Two UArts educators who were present described how they experienced the same event in emails to me. One wanted to voice “the frustrations of some of the students in attendance, a number of them trans and queer identifying, who under unthinkable pressures from their peer group to conform to the political agenda du jour, showed up that night not to protest but to listen, presumably out of a belief that the ideas that challenge them are often the ideas most likely to nourish them.” While they might “deplore much of what she has said about trans identity and rape culture,” the educator continued, “they also didn’t assume that Camille’s scholarship was therefore invalid or dangerous or traumatizing. It’s the studiousness, integrity, and (yes) courage like theirs that often goes unremarked upon in coverage of these campus eruptions.”

The other educator pointed out that the person who pulled the fire alarm interfered not only with the educational opportunities of students who chose to attend Paglia’s public lecture, but also everyone else taking classes in the building. This educator noted how much money students spend to attend classes:

I take it, and them, very seriously. In one class the students were to finish projects that they had been working on for weeks, with focused assistance. The fire alarm took them out of class for over an hour while they stood outside to listen to a group screaming “trans lives matter!” at them. What did this produce? Projects weren’t finished, the class wasn’t finished, the students lost out. I don’t care if they were black, trans AND disabled—I was there to help them learn 100 percent. And I was blocked from doing that, that night.

A third educator spoke with students and relayed their perspective. “My students seemed to feel as though they were crossing something of a picket line just to be attending the event without the intent of shouting Camille down,” he emailed. “That an opinion differing from the majority’s, even at a place of supposed open mindedness and tolerance, can so readily be codified as ‘harmful’ and/or ‘violent’ is deeply concerning to me.

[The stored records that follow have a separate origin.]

- (311)-oriented orthorhombic Y$_{2}$Sr$_{5}$O$_{8}$ surface (Cmcm), from the bulk band edges: ML-HSE ionization potential 4.55 eV
- (111)-oriented orthorhombic Na$_{2}$CsSb surface (Pmmn), from the bulk band edges: ML-HSE ionization potential 2.52 eV
- (11-20)-oriented rhombohedral Zr$_{3}$LaF$_{15}$ surface (R3m), from the bulk band edges: ML-HSE ionization potential 11.52 eV
- (110)-oriented tetragonal MoBi$_{2}$O$_{6}$ surface (P-42$_{1}$m), from the bulk band edges: ML-HSE ionization potential 7.00 eV
- Cs2Se (Fm-3m), (211) surface, from the bulk band edges: ML-r2SCAN+rVV10 ionization potential 3.12 eV
- BaMoF5 (C2/c), (11-1) surface, from the bulk band edges: ML-r2SCAN+U ionization potential 5.50 eV
- (01-1)-oriented triclinic Cu$_{4}$Re$_{6}$C$_{4}$N$_{4}$O$_{9}$ surface (P-1), from the bulk band edges: ML-HSE ionization potential 6.02 eV
- (001)-oriented orthorhombic Sr$_{6}$Si$_{3}$Ge$_{2}$PdO$_{18}$ surface (Pmn2$_{1}$), from the bulk band edges: ML-r²SCAN ionization potential 5.11 eV
- (210)-oriented cubic ordered In$_{0.75}$Al$_{0.25}$P surface (P-43m), from the bulk band edges: ML-HSE ionization potential 5.43 eV
- AgHf2(PO4)3 (R-3c), (0001) surface, from the bulk band edges: ML-r²SCAN ionization potential 6.81 eV
- (10-1)-oriented monoclinic ordered Rb$_{1.5}$K$_{0.5}$AgSb surface (Pm), from the bulk band edges: ML-r2SCAN+rVV10 ionization potential 2.53 eV
- (100)-oriented orthorhombic CoCdSrF$_{7}$ surface (Pnma), from the bulk band edges: ML-r2SCAN+U ionization potential 8.73 eV
- (0001)-oriented rhombohedral zinc ferrite surface (R-3), from the bulk band edges: ML-HSE ionization potential 6.94 eV
- Sc5AsO10 (P-3), (0001) surface, from the bulk band edges: ML-HSE ionization potential 7.80 eV
- (11-20)-oriented trigonal Mg$_{5}$BaAs$_{4}$ surface (P-3m1), from the bulk band edges: ML-HSE ionization potential 4.10 eV
- (510)-oriented monoclinic MoNdBa$_{2}$O$_{6}$ surface (C2/m), from the bulk band edges: ML-r2SCAN+U (remark: 4f levels left out) ionization potential 4.02 eV
- (10-10)-oriented hexagonal GdK$_{3}$Si$_{2}$O$_{7}$ surface (P6$_{3}$/mcm), from the bulk band edges: ML-r²SCAN ionization potential 4.41 eV
- (100)-oriented tetragonal WZrMgO$_{6}$ surface (P4$_{2}$nm), from the bulk band edges: ML-HSE ionization potential 8.88 eV
- (11-20)-oriented rhombohedral Rh$_{2}$Zn$_{2}$S$_{5}$ surface (R3m), from the bulk band edges: ML-HSE ionization potential 6.01 eV
- K3CoF5 (I4/mcm), (211) surface, from the bulk band edges: ML-HSE ionization potential 5.96 eV
- Mg2SiGeTeMoO12 (Cm), (201) surface, from the bulk band edges: ML-r²SCAN ionization potential 8.18 eV
- (110)-oriented tetragonal YGaAs$_{2}$ surface (I-42d), from the bulk band edges: ML-r²SCAN ionization potential 4.27 eV
- Mg5Mn6Sn4W5O30 (P-1), (101) surface, from the bulk band edges: ML-r²SCAN ionization potential 4.90 eV
- (010)-oriented monoclinic iron(III) niobate surface (P2/c), from the bulk band edges: ML-r2SCAN+U ionization potential 7.21 eV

Values estimated by a neural network for materials that may not exist:

With ML-r2SCAN meta-GGA, we obtain for orthorhombic SnCa2Se3F2 [Pnma, No. 62] (at 300 K) a phonon thermal diffusivity of 0.54 mm²/s.
With ML-r2SCAN meta-GGA, we obtain for CaBiTaO6 [P-31c] an E_ZPE of 63.2 meV per atom.
With ML-r2SCAN+U, we obtain for orthorhombic MnCuSr2O4 [I2_12_12_1, No. 24] a spacing of the two lowest conduction bands in the spin channel of the CBM of 0.83 eV.
With ML-r2SCAN meta-GGA, we obtain for tetragonal Sr6Cu3As5Ir2 [P4/mmm, No. 123] a ratio of bulk modulus to shear modulus of 1.95.
Calculations on tetragonal Pt5WTi4 [P4/mmm, No. 123] with ML-r2SCAN meta-GGA yield a L* value of 81.2.
With ML-r2SCAN meta-GGA, we obtain for trigonal Cr5S6 [P-31c, No. 163] a C13 of 50 GPa.
Calculations on orthorhombic SnGa2In2La8 [Pbam, No. 55] with ML-r2SCAN meta-GGA yield an imaginary part of the interband dielectric function at 0.5 eV of 59.
Calculations on RbCdAu3(CN)6 [P312] with ML-r2SCAN meta-GGA yield an electron effective mass along the c axis of 0.67 mₑ.
With ML-r2SCAN meta-GGA, we obtain for hexagonal Al7Sc10Sr [P6_3/mcm, No. 193] a solar absorptance α_s (opaque) of 43.8 %.
Calculations on a tetragonal SrTiN2(001)/scheelite-type CaWO4(101) stack with ML-r2SCAN+rVV10 yield a dipole potential step across the interface of -0.60 eV.
With ML-r2SCAN+rVV10, we obtain for monoclinic ScAg6Ge24NiTe32 [Cm, No. 8] an energy gain of the FM state over the most stable alternative spin configuration of -3 meV per magnetic atom.
With ML-r2SCAN+rVV10, we obtain for TaS3 [P21/m] a shear-wave speed c_s of 2.34 km/s.
With ML-r2SCAN meta-GGA, we obtain for triclinic Sn2O5P [P-1, No. 2] a constant-volume specific heat capacity at 298 K of 0.404 kJ/(kg K).
With ML-r2SCAN meta-GGA, we obtain for trigonal In2Pd3LiAg2 [P3m1, No. 156] a reflectance at 650 nm of 75.8 %.
Calculations on tetragonal PdIn2AgSi [P4/nmm, No. 129] with ML-r2SCAN meta-GGA yield a product of resistivity and electron mean free path along the least favourable axis of 16.9 ×10⁻¹⁶ Ω m².
With ML-r2SCAN meta-GGA, we obtain for monoclinic AsTe2 [P2_1/c, No. 14] a phonon free energy at 1000 K of -529 meV per atom.
With ML-r2SCAN meta-GGA, we obtain for tetragonal IrPt4La2Si3 [P-4m2, No. 115] a charge-current spin polarization P_j of 7 %.
Calculations on orthorhombic GaSr2Ge3 [Fmmm, No. 69] with ML-r2SCAN meta-GGA yield a reflectance at the dip of 32.6 %.
With ML-r2SCAN meta-GGA, we obtain for Mg3CoCu2 [P4/mmm] a charge-current spin polarization P_j of 51 %.
With ML-r2SCAN meta-GGA, we obtain for Na3VS4 [P-421c] a Poisson's ratio (μ) of 0.333.
With ML-r2SCAN meta-GGA, we obtain for trigonal Y2C12Au7 [P-3, No. 147] an imaginary part of the interband dielectric function at 1.25 eV of 12.3.
With ML-r2SCAN+rVV10 and r2SCAN, we obtain for tetragonal MoAg2S4 [I-42m, No. 121] a ⟨ħω_LO⟩ of 38.0 meV.
Calculations on tetragonal V3YSr8O16 [P4/m, No. 83] with ML-r2SCAN+U shifted to the HSE06 gap yield a photon energy at which the direct absorption coefficient reaches 1 μm⁻¹ of 2.71 eV.
With ML-r2SCAN+U+rVV10, we obtain for monoclinic ReAuTeO6 [C2, No. 5] a zone-center wavenumber ν_LO of the highest longitudinal mode of 874 cm⁻¹.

And that Camille holds her own, perhaps unique, opinions should not automatically make her a threat.”

As significant as the protest itself was the response by UArts President David Yager, who released a long statement defending free expression. Its core message:

Across our nation it is all too common that opinions expressed that differ from one another’s––especially those that are controversial––can spark passion and even outrage, often resulting in calls to suppress that speech. That simply cannot be allowed to happen. I firmly believe that limiting the range of voices in society erodes our democracy. Universities, moreover, are at the heart of the revolutionary notion of free expression: promoting the free exchange of ideas is part of the core reason for their existence. That open interchange of opinions and beliefs includes all members of the UArts community: faculty, students and staff, in and out of the classroom. We are dedicated to fostering a climate conducive to respectful intellectual debate that empowers and equips our students to meet the challenges they will face in their futures.

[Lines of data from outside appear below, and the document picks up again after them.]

Estimates, from a fitted model

Example 2.3. In0.01Ag0.99As has an ML-estimated Vickers hardness of 3.13 GPa.
The ML-estimated Vickers hardness H_V characteristic of BiPt2 is 2.8 GPa.
Hf2.65Ni2Sn0.35 — ML-estimated Vickers hardness: 13.1 GPa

Pd2B on AlSb(001); ML-r2SCAN meta-GGA; interface energy 0.0 J/m²
Ti5Si3 on BAs(001); ML-r2SCAN meta-GGA; interface energy 1.0 J/m²
Sn4As3 contact on Si(110); ML-r2SCAN meta-GGA; interface energy 0.6 J/m²
YSb contact on InAlP2(110); ML-r2SCAN meta-GGA; interface energy 0.2 J/m²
Estimates, from a fitted model

# ML-estimated Debye temperature Θ_D [K]; ML-estimated melting point [K]
cubic Nb₀.₉₅Zr₀.₀₅ (Im3̄m): 266, 2568
Ba₂AgS₂O₆F₆: 256, 824
Ti₃InPN: 470, 1976
Ni₁₃Eu: 396, 1674
orthorhombic BaAl₃B₆ (Cmcm): 715, 1996
ZrNb₂V: 235, 1830
Cs₃Se₁₁V₂: 137, 870
Ba₂Os₂O₇: 320, 1666
Cr0.95Ru0.05: 597, 2035
Au₀.₂₈Pd₀.₇₂Te₂: 196, 958
G-phase Al₁₆Ni₇Ti₆: 546, 1623
SrCo₂Ge₉: 329, 1006
Li0.88Nb3N3.2O0.8: 464, 2206
TmP: 345, 2935
Zr6Mn3Cu27Kr2: 317, 1260
SnNiS₂: 277, 1082
cubic Pr₄FeIr (F4̄3m): 163, 994
hexagonal BaCo₂Mg₉ (P6/mmm): 319, 891
Li₂Te₀.₈W₁.₂O₇: 441, 1225
Hf₀.₁₃Ta₀.₈₇: 241, 2905
Nd3Zn2B2N3: 369, 1707
Au0.1Pt0.9Te2: 198, 1267
Nb₀.₁₆V₀.₈₄: 344, 1975
Ti₂.₈In₂Sn₀.₂: 306, 1537
Mg₃Ru₄PbO₁₂: 491, 1509
Bi₃Pt: 138, 811
Sr₃RuO₆: 372, 1893
Tb₂Fe₂Ge₂C: 340, 1621
Pd₀.₇₈Ir₀.₂₂: 300, 1729
CsSn2As2: 178, 973
Ba₃Sb₂: 158, 1617
AlLi₃: 407, 672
SrZnAsF in Fdd2
functional: ML-r²SCAN
average linear thermal expansivity at room temperature: 15.6 10⁻⁶/K

Cr3Ni4SO16 in P21/m
functional: ML-r2SCAN+U
hole effective mass: 5.1 m0

CNAS (Ca3Al3NbSi2O14), O vacancy defect, in the growth that favours it most
functional: ML-r2SCAN with HSE06 band edges
remark: further charges may be stable
defect formation enthalpy with the Fermi energy at midgap: -0.16 eV

TiGa12 in Im-3, Ga and Ti on each other's sites, charge: 0
functional: ML-r²SCAN
formation energy of a close antisite pair: 1.51 eV

K2AsTe3 in P21/c, (10-1) surface
functional: ML-r2SCAN+rVV10
specific surface energy: 0.23 J/m²

TiS2/ML SnS2 contact
functional: ML-r2SCAN+rVV10 with HSE06 band edges
remark: this method failed a lab check
electron Schottky barrier: 0.89 eV

W55Pt31Si14 glass
functional: ML-r²SCAN
remark: a learned potential made the glass
formation energy per atom: 0.02 eV per atom

GeSi2S6 in C2/c
functional: ML-r²SCAN
static dielectric constant κ: 7.9

crystalline V3GaC4 gate electrode on Al2O3
functional: ML-r²SCAN
remark: a learned potential made the glass
ideal work of separation with unrelaxed surfaces: 0.87 J/m²

TaAl3/AlGaAs2(001) interface
functional: ML-r²SCAN
interface energy E_int: 1.17 J/m²

amorphous Mo52Si31Zr17 oxide
functional: ML-r2SCAN+rVV10
remark: a learned potential made the glass
elastic modulus (E): 51.0 GPa

BaCdSe2 in Pnma
functional: ML-r2SCAN+rVV10
remark: without LO-TO splitting
maximum zone-center phonon frequency (no LO-TO splitting): 217 cm^-1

I believe this resolve holds even greater importance at an art school. Artists over the centuries have suffered censorship, and even persecution, for the expression of their beliefs through their work. My answer is simple: not now, not at UArts.

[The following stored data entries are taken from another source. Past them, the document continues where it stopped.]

Crystal, Space group, Case, Method, Remark, Result
PtAg3Au4, Immm, -, ML-DFT-PBEsol, -, ρ(300 K) 3.8 μΩ·cm
"interface of La0.5Y0.5ScO3 with BiScO3, strained to La0.5Y0.5ScO3 (001)", -, -, an ML model of a dielectric-dependent hybrid with spin–orbit coupling, this method failed a lab check, valence-band offset (La0.5Y0.5ScO3 minus BiScO3) -0.9 eV
LiS2Tl, "R3c, #161", "one lithium and one thallium atom with their lattice sites swapped, charge: 0", ML-DFT-r2SCAN, -, site-exchange energy for two neighboring atoms 0.5 eV
RaZn3O4, Pm-3m, -, ML-r2SCAN0, -, low-frequency dielectric constant 25
MoTa5, "P4/mmm, #123", -, ML-DFT-r2SCAN, -, bulk modulus K 213 GPa
Ni2SnTe3, "Pc, #7", -, ML-r2SCAN+rVV10, -, E_f -0.2 eV atom⁻¹
AlB4Zr3, "Pmmm, #47", (110) slab, ML-DFT-PBEsol, -, surface formation energy 2.5 J m⁻²
In0.6875Al0.3125As/In0.25Ga0.75As on GaSb(001), -, -, ML-HSE06 with spin–orbit coupling, this method failed a lab check, conduction-band offset (In0.25Ga0.75As minus In0.6875Al0.3125As) -0.3 eV
InMgP2O7, C2, -, ML-DFT-HSE06, -, predicted VBM–CBM gap 2.9 eV
Cs3La2YSc4Te10Se2, Pmm2, Ba on Y's site, ML-r2SCAN+rVV10 with HSE06 band edges, further charges may be stable, acceptor level (−/0) above E_v 0.0 eV
SrAl(HPO4)(PO4)·2H2O, "P2_1, #4", (10-2) slab, ML-r2SCAN+rVV10, -, E_vac − E_VBM 6.9 eV
CoGa3Mg3, "C2/m, #12", (001) slab, ML-DFT-PBEsol, -, electron work function 3.9 eV
B2F8Mg, "P4/nnc, #126", -, ML-DFT-r2SCAN, without LO-TO splitting, maximum zone-center phonon frequency (no LO-TO splitting) 1194 cm^-1
Co2SnS3, Cmc21, -, ML-DFT-r2SCAN, without LO-TO splitting, maximum zone-center phonon frequency (no LO-TO splitting) 362 cm^-1
RuSb6Y3, "P2_1/c, #14", (10-1) slab, ML-r2SCAN+rVV10, -, surface formation energy 1.0 J m⁻²
KLaSi(CN2)4, I-4, -, ML-DFT-r2SCAN, -, effective hole mass 4 m0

Crystal & Symmetry & System & Theory & Result \\
\hline
LaO(O$_2$) & No. 59 & (001) face & ML-r²SCAN+rVV10 & work function Φ 5.67 eV \\
Sc$_3$Al$_2$Cr$_2$Ga$_{12}$Rh$_{15}$ & No. 8 & - & ML-r²SCAN & electron-phonon resistivity at 300 K 45.4 μΩ-cm \\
Task: estimate the ML-r²SCAN+rVV10 result for Bi3TeS2 [P-3m1].
Answer: vibrational Helmholtz free energy at 100 K 10.7 meV per atom

Q: What does ML-r²SCAN+U give for CaBi2TiO6 [R3]?
A: The vibrational Helmholtz free energy at 100 K is 52.2 meV per atom.

Q: What does ML-r²SCAN give for LuScO3 [P63cm]?
A: The vibrational Helmholtz free energy at 100 K is 62.2 meV per atom.

Q: What does ML-r²SCAN+rVV10 give for VSe [P4/nmm]?
A: The vibrational Helmholtz free energy at 100 K is 31.9 meV per atom.

Q: What does ML-r²SCAN+U give for Al2FeSbO7 [Cmcm]?
A: The vibrational Helmholtz free energy at 100 K is 79.9 meV per atom.

Q: What does ML-r²SCAN give for Al2GeO4 [P4/nmm]?
A: The vibrational Helmholtz free energy at 100 K is 80.4 meV per atom.

Task: estimate the ML-r²SCAN result for Al2FeS4 [Fd-3m].
Answer: vibrational Helmholtz free energy at 100 K 46.1 meV per atom

Task: estimate the ML-r²SCAN result for In2RuO5 [Pnnn].
Answer: vibrational Helmholtz free energy at 100 K 62.5 meV per atom

Q: What does ML-r²SCAN+rVV10 give for NaSbP2S6 [Cmm2]?
A: The vibrational Helmholtz free energy at 100 K is 40.0 meV per atom.

Q: What does ML-r²SCAN give for triclinic BiNbO4?
A: The vibrational Helmholtz free energy at 100 K is 58.1 meV per atom.

Q: What does ML-r²SCAN+U give for TlSb3Cl9 [Ccc2]?
A: The vibrational Helmholtz free energy at 100 K is 13.3 meV per atom.

Q: What does ML-r²SCAN give for SrHF [P4/nmm]?
A: The vibrational Helmholtz free energy at 100 K is 72.8 meV per atom.

Q: What does ML-r²SCAN+U give for RbWO(V2O7) [P21/c]?
A: The vibrational Helmholtz free energy at 100 K is 68.3 meV per atom.

Task: estimate the ML-r²SCAN result for V3B20 [Cmmm].
Answer: vibrational Helmholtz free energy at 100 K 116.3 meV per atom

Task: estimate the ML-r²SCAN result for FeAuSb6 [C2/m].
Answer: vibrational Helmholtz free energy at 100 K 16.6 meV per atom

Q: What does ML-r²SCAN give for Ca2FeH6 [Aem2]?
A: The vibrational Helmholtz free energy at 100 K is 148.4 meV per atom.

Task: estimate the ML-r²SCAN result for Ba3Nb2O7(O2) [P2221].
Answer: vibrational Helmholtz free energy at 100 K 53.1 meV per atom

Q: What does ML-r²SCAN give for Ba3CaGeO6 [R-3c]?
A: The vibrational Helmholtz free energy at 100 K is 48.0 meV per atom.

Q: What does ML-r²SCAN give for CaBi2HfS6 [R3]?
A: The vibrational Helmholtz free energy at 100 K is 25.6 meV per atom.

Task: estimate the ML-r²SCAN+rVV10 result for RbCaCl3 [Pnma].
Answer: vibrational Helmholtz free energy at 100 K 16.8 meV per atom

Q: What does ML-r²SCAN give for Ni2MnCu [Fm-3m]?
A: The vibrational Helmholtz free energy at 100 K is 34.5 meV per atom.

Task: estimate the ML-r²SCAN result for Ti3PC4 [Cmmm].
Answer: vibrational Helmholtz free energy at 100 K 83.1 meV per atom

Q: What does ML-r²SCAN+rVV10 give for Ho4CdGeSb11As [P1]?
A: The vibrational Helmholtz free energy at 100 K is 11.8 meV per atom.

Task: estimate the ML-r²SCAN+rVV10 result for ordered BaSe0.8Te0.2 [Immm].
Answer: vibrational Helmholtz free energy at 100 K 8.5 meV per atom

Q: What does ML-r²SCAN+U give for Sr2TeSn2O8 [C2/m]?
A: The vibrational Helmholtz free energy at 100 K is 57.2 meV per atom.

Q: What does ML-r²SCAN give for Li2MnHfS4 [I-42m]?
A: The vibrational Helmholtz free energy at 100 K is 39.0 meV per atom.

Q: What does ML-r²SCAN give for TiCrB4 [P6/mmm]?
A: The vibrational Helmholtz free energy at 100 K is 98.1 meV per atom.

Task: estimate the ML-r²SCAN+U result for Ba3Ta2Ti3V6N4O27 [P-3m1].
Answer: vibrational Helmholtz free energy at 100 K 72.0 meV per atom

Task: estimate the ML-r²SCAN result for C7H18N2 [Cmc21].
Answer: vibrational Helmholtz free energy at 100 K 207.0 meV per atom

Task: estimate the ML-r²SCAN result for ZrNi3Si8 [Pm-3m].
Answer: vibrational Helmholtz free energy at 100 K 50.8 meV per atom

Q: What does ML-r²SCAN+rVV10 give for MgGa2Br8 [R3]?
A: The vibrational Helmholtz free energy at 100 K is 15.6 meV per atom.

Task: estimate the ML-r²SCAN result for AgTbTeS [R3m].
Answer: vibrational Helmholtz free energy at 100 K 14.3 meV per atom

Later, when student activists launched their online petition, they included the demand, “Yager must apologize for his wildly ignorant and hypocritical letter.”

In a phone interview, Yager told me that he admires the impulse of today’s students to involve themselves in social-justice causes that are greater than themselves, that freedom of expression is especially sacrosanct at an art college, and that he is attentive to the fact that any impingement on Paglia’s ideas, regardless of the merits of those ideas, would have a chilling effect on all speech.

“I would hate to neuter all faculty,” he said.

Yager’s concerns seem warranted. While reporting on this story, I emailed scores of UArts faculty members to solicit comment. A few were willing to speak on the record. Many more on both sides of the controversy insisted that their comments be kept off the record or anonymous. They feared openly participating in a debate about a major event at their institution––even after their university president put out an uncompromising statement in support of free speech––though none expressed any view that couldn’t be broadcast on NPR.

“I’m a faculty member at UArts,” one wrote. “I received your email and thought it prudent to respond using my personal email address. I very much doubt that the IT dept is currently monitoring email activity. BUT they have the ability AND certainly can look up records without privacy concerns. So this is a bit safer. Especially since if I do speak with you it’d be paramount that I be OFF the record. The university has social media/email policies for their faculty.”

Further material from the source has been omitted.